The action against Singh was filed contemporaneously with two other Operation Janus cases, as announced by the Justice Department on September 19, 2017

A US District Court in New Jersey on January 5 had entered an order revoking his naturalised US citizenship and cancelling his Certificate of Naturalisation.

Under Operation Janus, the Department of Homeland Security has identified about 315,000 cases where some fingerprint data was missing from the centralised digital fingerprint repository.

Among those cases, some may have sought to circumvent criminal record and other background checks in the naturalisation process said the Department of Homeland Security.

According to the Justice Department, these cases are the result of an ongoing collaboration between the two departments to investigate and seek denaturalisation proceedings against those who obtained citizenship unlawfully.

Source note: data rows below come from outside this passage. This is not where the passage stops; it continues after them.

Computed values

Calculations on NbOBr3 (Imm2) with r2SCAN+D4 yield a formation energy of -1.57 eV per atom. Measurements on NbOBr3 (phase not stated) find a formation enthalpy of -179.3 kcal/mol (298 K).
With HSE06, we obtain for KLi2BN2 (I4/mmm) a formation energy of -0.74 eV per atom.
With r2SCAN+rVV10, we obtain for KSeCN (P-1) a formation energy of -0.40 eV per atom.
With r2SCAN, we obtain for PbBiO2Br (Amm2) a formation energy of -1.27 eV per atom.
With r2SCAN+rVV10, we obtain for Pt2Te3 (R-3m) a formation energy of -0.41 eV per atom.
With r2SCAN, we obtain for CsBrF (P4/mmm) a formation energy of -1.93 eV per atom.
Calculations on YPtP (P-6m2) with HSE06 yield a formation energy of -1.55 eV per atom.
Calculations on B20 PtAl (P213) with PBEsol yield a formation energy of -1.05 eV per atom. When it is measured, the formation enthalpy is -199.9 kJ/mol (quoted from the de Boer and Pretorius compilations).
With r2SCAN, we obtain for CuPS (C2221) a formation energy of -0.26 eV per atom.
Calculations on ZrGeSb (Pnma) with PBEsol yield a formation energy of -0.64 eV per atom.
With r2SCAN, we obtain for Li2CaTiO4 (I-42m) a formation energy of -2.92 eV per atom.
Calculations on NaScGeO4 (Pnma) with r2SCAN yield a formation energy of -2.56 eV per atom.
Calculations on Ti3AlC (Pm-3m) with r2SCAN yield a formation energy of -0.67 eV per atom.
Calculations on FrLi(N3)2 (I-42d) with r2SCAN+rVV10 yield a formation energy of -0.20 eV per atom.
Calculations on Zr6MoSb2 (P-62m) with PBEsol yield a formation energy of -0.49 eV per atom.
Calculations on WRhPt (Pnma) with r2SCAN yield a formation energy of -0.32 eV per atom.
With r2SCAN, we obtain for W2Te3O15 (P2/c) a formation energy of -1.47 eV per atom.
Calculations on ilmenite NaSbO3 (R-3) with HSE06 yield a formation energy of -1.64 eV per atom.
Calculations on CaAl2Te4 (I-4) with r2SCAN yield a formation energy of -0.90 eV per atom.
With r2SCAN, we obtain for Ba2PtGa (R3m) a formation energy of -0.71 eV per atom.
With r2SCAN+D4, we obtain for tetradymite (Bi2Te2S) a formation energy of -0.34 eV per atom.
Calculations on Re2Be (P63/mmc) with r2SCAN yield a formation energy of 0.03 eV per atom.
With r2SCAN, we obtain for NaCa2N (P-3m1) a formation energy of -0.66 eV per atom.
Calculations on LiCuI2 (I-42d) with r2SCAN yield a formation energy of -0.78 eV per atom.
Calculations on bcc Nb with r2SCAN yield a formation energy of 0.00 eV per atom.
With r2SCAN, we obtain for Mg2Pd5Zn3 (Cmmm) a formation energy of -0.65 eV per atom.
With r2SCAN, we obtain for Y2MgZrSb2 (P-4m2) a formation energy of -0.86 eV per atom.
With r2SCAN+D4, we obtain for HgGaCl4 (P-1) a formation energy of -1.18 eV per atom.
Calculations on PON (Cc) with HSE06 yield a formation energy of -1.22 eV per atom. In experiments on PON (alloy, I-42d), the formation enthalpy is -371.7 kJ/mol (298 K, high-temperature solution calorimetry in sodium molybdate melt).
With PBE, we obtain for Lu2IrH3I2 (P3m1) a formation energy of -0.76 eV per atom.
Calculations on Tl2Te3 (Cmcm) with r2SCAN yield a formation energy of -0.19 eV per atom. In the lab, Tl2Te3 (C2/c) shows a formation enthalpy of -90.2 kJ/mol, or -0.187 eV per atom (at 298 K, by electromotive force measurements).
With r2SCAN+rVV10, we obtain for Sr2HgAs2 (Pmmn) a formation energy of -1.06 eV per atom.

Singh, a native of India, arrived at San Francisco International Airport on September 25, 1991, without any travel documents or proof of identity. He claimed that his name was Singh.

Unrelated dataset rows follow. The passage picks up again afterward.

Calculated properties

Within r2SCAN meta-GGA, Mg₉Sc₂O₉N₂ (I4/mmm) is found to have a net magnetization of 0.00 μB/atom.
KAg2P (P4/nmm) was studied in r²SCAN+rVV10, where its net magnetization equals 0.00 μB/atom.
Within r2SCAN meta-GGA, K₅H(CN₂)₂ (P4/ncc) is found to have a net magnetization of 0.00 μB/atom.
KVO3 (Amm2) was studied in r2SCAN meta-GGA, where its net magnetization equals 0.00 μB/atom.
BaIn₄P (Cmmm) was studied in r2SCAN meta-GGA, where its net magnetization equals 0.00 μB/atom.
Within r²SCAN+rVV10, Ba(IO₃)(NO₃) (Cm) is found to have a net magnetization of 0.00 μB/atom.
Within r2SCAN meta-GGA, Na₃NO₄ (Cm) is found to have a net magnetization of 0.00 μB/atom.
KH2Cl3 (P21) was studied in r²SCAN+rVV10, where its net magnetization equals 0.00 μB/atom.
Within optB86b-vdW, Li₂BiTa₃S₆ (C2/m) is found to have a net magnetization of 0.00 μB/atom.
Within r2SCAN meta-GGA, Hg₂SnCl₆ (P1̄) is found to have a net magnetization of 0.00 μB/atom.
Ga11P9Se2S (I212121) was studied in HSE06 hybrid DFT, where its net magnetization equals 0.00 μB/atom.
Within r²SCAN+rVV10, PoO(OH)F (P2₁2₁2₁) is found to have a net magnetization of 0.00 μB/atom.
Ca2MgCd (P4/mmm) was studied in r2SCAN meta-GGA, where its net magnetization equals 0.00 μB/atom.
Rb₂(N₃)I (P4/mbm) was studied in r²SCAN+rVV10, where its net magnetization equals 0.00 μB/atom.
Li₄TiSiO₆ (Cm) was studied in r2SCAN meta-GGA, where its net magnetization equals 0.00 μB/atom.
Within r2SCAN meta-GGA, SrSi₆N₈ (Imm2) is found to have a net magnetization of 0.00 μB/atom.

He was placed in exclusion proceedings, but failed to appear for his immigration court hearing and was ordered excluded and deported on January 7, 1992, federal prosecutors said.

Four weeks later, on February 6, 1992, he filed an asylum application under the name Baljinder Singh.

He claimed to be an Indian who entered the US without inspection.

Singh abandoned that application after he married a US citizen, who filed a visa petition on his behalf.

Singh naturalised under the name Baljinder Singh on July 28, 2006, prosecutors alleged.

“The defendant exploited our immigration system and unlawfully secured the ultimate immigration benefit of naturalisation, which undermines both the nation’s security and our lawful immigration system,” said Acting Assistant Attorney General Chad Readler of the Justice Department’s Civil Division.

In September, the Department of Justice made a similar move against two persons from Pakistan: Parvez Manzoor Khan and Rashid Mahmood. No decision has been taken yet in their case.